With the seven seceded States gone there can be no doubt but the old Government is thoroughly abolitionized for all time, and that if we consent to live under it we must submit to Black Republican Rule now, and finally the abolition of slavery and negro equality. Every act of Lincoln since he ascended the portico of the Capital at Washington to deliver his inaugural to the present time, his inaugural, his appointments and all, go to prove most conclusively that he means to administer the Government upon the principles enunciated in the Chicago platform and as expounded by Greeley, Beecher, Phillips and others of that radical school. It is clear that if we remain under him and his Republican successors that we must consent to remain as degraded inferiors, and not as equals. We appeal then, these things being so, to the people of the border slave States to ponder this matter, and act as becomes freemen and patriots.

We have been accused, of late, of being a secessionist, and tauntingly told that we were for Union last summer. Yes, we were for Union last summer, because then we had a Union, and well do we remember that some of those who taunt us now for our Union sentiments then, were then among the precipitators who were engaged in the unholy work of precipitating the country into the troubles which now environ it. We were for Union then because there was one, and would be for Union now provided there was one; and as to being a secessionist we are no more one now than we were during the Presidential canvass. We accept things as we find them. We look upon the secession of seven States, not as an imaginary something which means nothing, but as a living, tangible reality as something which we must meet and contend with as one of the great movements of the nineteenth century; and we look on the Government of the Confederate States of America as an actual existing Government, established by people not only competent to the task but who had the right, which they exercised, to establish for themselves a Government. And too, on account of the existence of slavery in the South and its non-existence in the North we realize that there must be a certain degree of antagonism between the Montgomery Government and the Washington City Government, and believing from the insolence and depravity of those who now have possession of the U. S. Government that a conflict of arms is extremely probable we choose to be understood, now, in advance, as being on the side of the South and not against her for we must believe that all who are not for the South are against the South in this struggle. If this be secession call us a secessionist, and make the most of it. We would rather serve as a private in the army of the Confederate States for the remainder of our days, fighting for and defending the rights and honor of our section, than sit among the peers of an abolitionized Government where our friends and kindred scattered throughout, the South are looked on as inferiors and denounced as uncivilized and brutal because they happen to own or recognize the right of others to own property in slaves. If this be secession then we are a Secessionist, and we trust that those who rejoice at the fact will find much comfort and consolation therein.
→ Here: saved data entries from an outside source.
## ordered Si₀.₅Ge₀.₅ [R3m, No. 160], in the SiSn lattice
DFT (PBE) results
remark: doubtful
density of states within about 0.2 eV of the Fermi level: 0.049 states/eV per atom

## ThAs2 [P4/nmm]
r²SCAN+SOC results
energy of formation: -1.22 eV/atom

## AlNb₈Ni₂Si [P422, No. 89]
DFT (PBE) results
remark: doubtful: it includes the strain energy of another functional's geometry
energy of formation: -0.25 eV/atom

## TlCoTiF7 [Cmcm]
r2SCAN meta-GGA results
net moment: 0.30 μB/atom

## ordered Hf₀.₂₅Zr₀.₂₅Ti₀.₅O₂ [P2, No. 3]
DFT (PBE) results
energy of formation: -3.22 eV/atom

## ordered Sn₀.₇₅Si₀.₂₅C [P4̄3m, No. 215], ordered, space group P4̄2m
vdW-DF-cx results
remark: doubtful: it includes the strain energy of another functional's geometry
energy relative to the P-43m order: 0.001 meV/atom

## B1 OZn, ε_biax = +1.6% in the (001) plane, all other strains zero
RPBE results
mean electron mass: 0.19 m_e
experimental value: unstrained OZn (wurtzite, P63mc): electron mass 0.24 m_e

## NbO2 [P42/mnm], on the lattice of VO2
HSE06 hybrid DFT results
calculated band gap: 0.00 eV
experimental value: unstrained NbO2 (I41/a): band gap 0.88 eV

## Co₃Fe₅ [Im3̄m, No. 229], -0.8% equibiaxial strain in (001)
DFT (PBEsol) results
density of states within about 0.2 eV of the Fermi level: 0.503 states/eV per atom
spin polarisation near the Fermi level: -35.47 %
largest spin moment on one atom: 2.643 μB
energy relative to the unstrained cell: 1.458 meV/atom
mean in-plane stress, positive in tension: -2.488 GPa

## Ta3WC4 [R-3m], at 20 GPa
PBE+rVV10L results
calculated band gap: 0.00 eV

## CoFe₂Ni₂ [I4mm, No. 107]
MACE-MPA-0 (machine-learned potential) results
lowest optical phonon at the zone centre (negative if imaginary): 111.2 cm⁻¹

## In₃N₇Sc₄ [C2/m, No. 12]
DFT (PBE) results
remark: without LO-TO splitting
top optical phonon: 557 cm-1

## wurtzite CdS
HSE06 hybrid DFT results
calculated smallest direct gap: 2.307 eV
experimental value: band gap 2.42 eV (bulk)

## BaMnSn2 [I4/mmm]
HSE03 results
largest spin moment on one atom: 4.122 μB

## BiBr₃ [C2/m, No. 12]
PBE+D3(BJ) results
lowest optical phonon at the zone centre (negative if imaginary): 35.30 cm⁻¹
mean electronic relative permittivity: 4.829
long-wavelength refractive index (mean over directions): 2.197

## Ba₂O₉PbSn₃ [P4/mmm, No. 123]
DFT (PBEsol) results
remark: doubtful: it includes the strain energy of another functional's geometry
energy of formation: -1.86 eV/atom

## MnTe [P6₃/mmc, No. 194], -1% equibiaxial strain in (0001)
DFT (PBE) results
largest spin moment on one atom: 4.492 μB
energy relative to the unstrained cell: 1.412 meV/atom
mean in-plane stress, positive in tension: -0.896 GPa
experimental value: MnTe (P63/mmc): ordered moment 4.62 μB (for Mn, at 2 K, by neutron diffraction, on a single crystal)

## ordered W₀.₅Mo₀.₅S₂, 2D sheet, biaxial in-plane strain ε = +1%
GLLB-SC results
calculated band gap: 1.96 eV

## GdP₂Pd₂ [I4/mmm, No. 139]
WC results
remark: doubtful
density of states within about 0.2 eV of the Fermi level: 0.357 states/eV per atom
spin polarisation near the Fermi level: -17.39 %

## WTe2 [Pa-3]
AM05 results
calculated band gap: 0.00 eV
experimental value: WTe2 (1T' monolayer, Pmn21): band gap 0.06 eV (monolayer, film, doped, ARPES)

## AgAlK₄Sn₂ [C2/m, No. 12]
DFT (PBE) results
remark: doubtful: the gap is so narrow that the bands may be inverted
mean electron mass: 0.32 m_e

## Hf₃O₆Sr [P4/mmm, No. 123]
MACE-MPA-0 (machine-learned potential) results
remark: without LO-TO splitting
top optical phonon: 741 cm-1

## ordered MnS₀.₅Te₀.₅ [R3̄m, No. 166], uniaxially strained by -1.2% along [0001]
DFT (PBEsol) results
net moment: 0.00 μB/atom

## ordered Ta₀.₅Nb₀.₅P [Imm2, No. 44], uniaxially strained by -0.5% along [100]
DFT (PBEsol) results
remark: doubtful: the k-mesh, or the interpolation on it, may be too coarse; without LO-TO splitting
top optical phonon: 401 cm-1

## Ga3AsP2 [Imm2]
DFT (PBEsol) results
volume: 20.9 Å³/atom

## CdZn3SeTe3 [P3m1], at 4.5 GPa
Stillinger-Weber (force field) results
lowest optical phonon at the zone centre (negative if imaginary): 43.51 cm⁻¹

## AgAuCd₄Li₂ [R3m, No. 160]
DFT (PBEsol) results
volume: 17.6 Å³/atom

## ordered ZnS₀.₂₅Se₀.₅Te₀.₂₅ [Pmm2, No. 25]
MACE-MPA-0 (machine-learned potential) results
energy of formation: -0.66 eV/atom

## B₂Ga₂N₃P [Pmm2, No. 25], P = 2 GPa
r2SCAN meta-GGA results
mean electron mass: 0.40 m_e

## GeSiO4 [P63], at 9 GPa
DFT (PBE) results
volume: 14.6 Å³/atom

## CoPd2NiGe4 [Pm], +1% biaxial strain in the (001) plane
AM05 results
density of states within about 0.2 eV of the Fermi level: 0.334 states/eV per atom

## AlB2-type B₂Zr [P6/mmm, No. 191]
TPSS results
density of states within about 0.2 eV of the Fermi level: 0.104 states/eV per atom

Newbern Weekly Progress, Newbern, NC

Background: North Carolina and Secession

In April 1861, North Carolina had not joined the seceded southern states. A vote on secession in February was won by the Unionists, and public opinion at this point was largely in favor of not being involved in a war. However, with Lincolns proclamation requesting troops to put down the rebellion, the state felt it was forced to choose a side, finally seceding in May, after Virginia voted to leave the Union. Despite joining the Confederate States, enthusiasm for the war remained low in many parts of the state, especially with pro-Union areas in the western Appalachian region.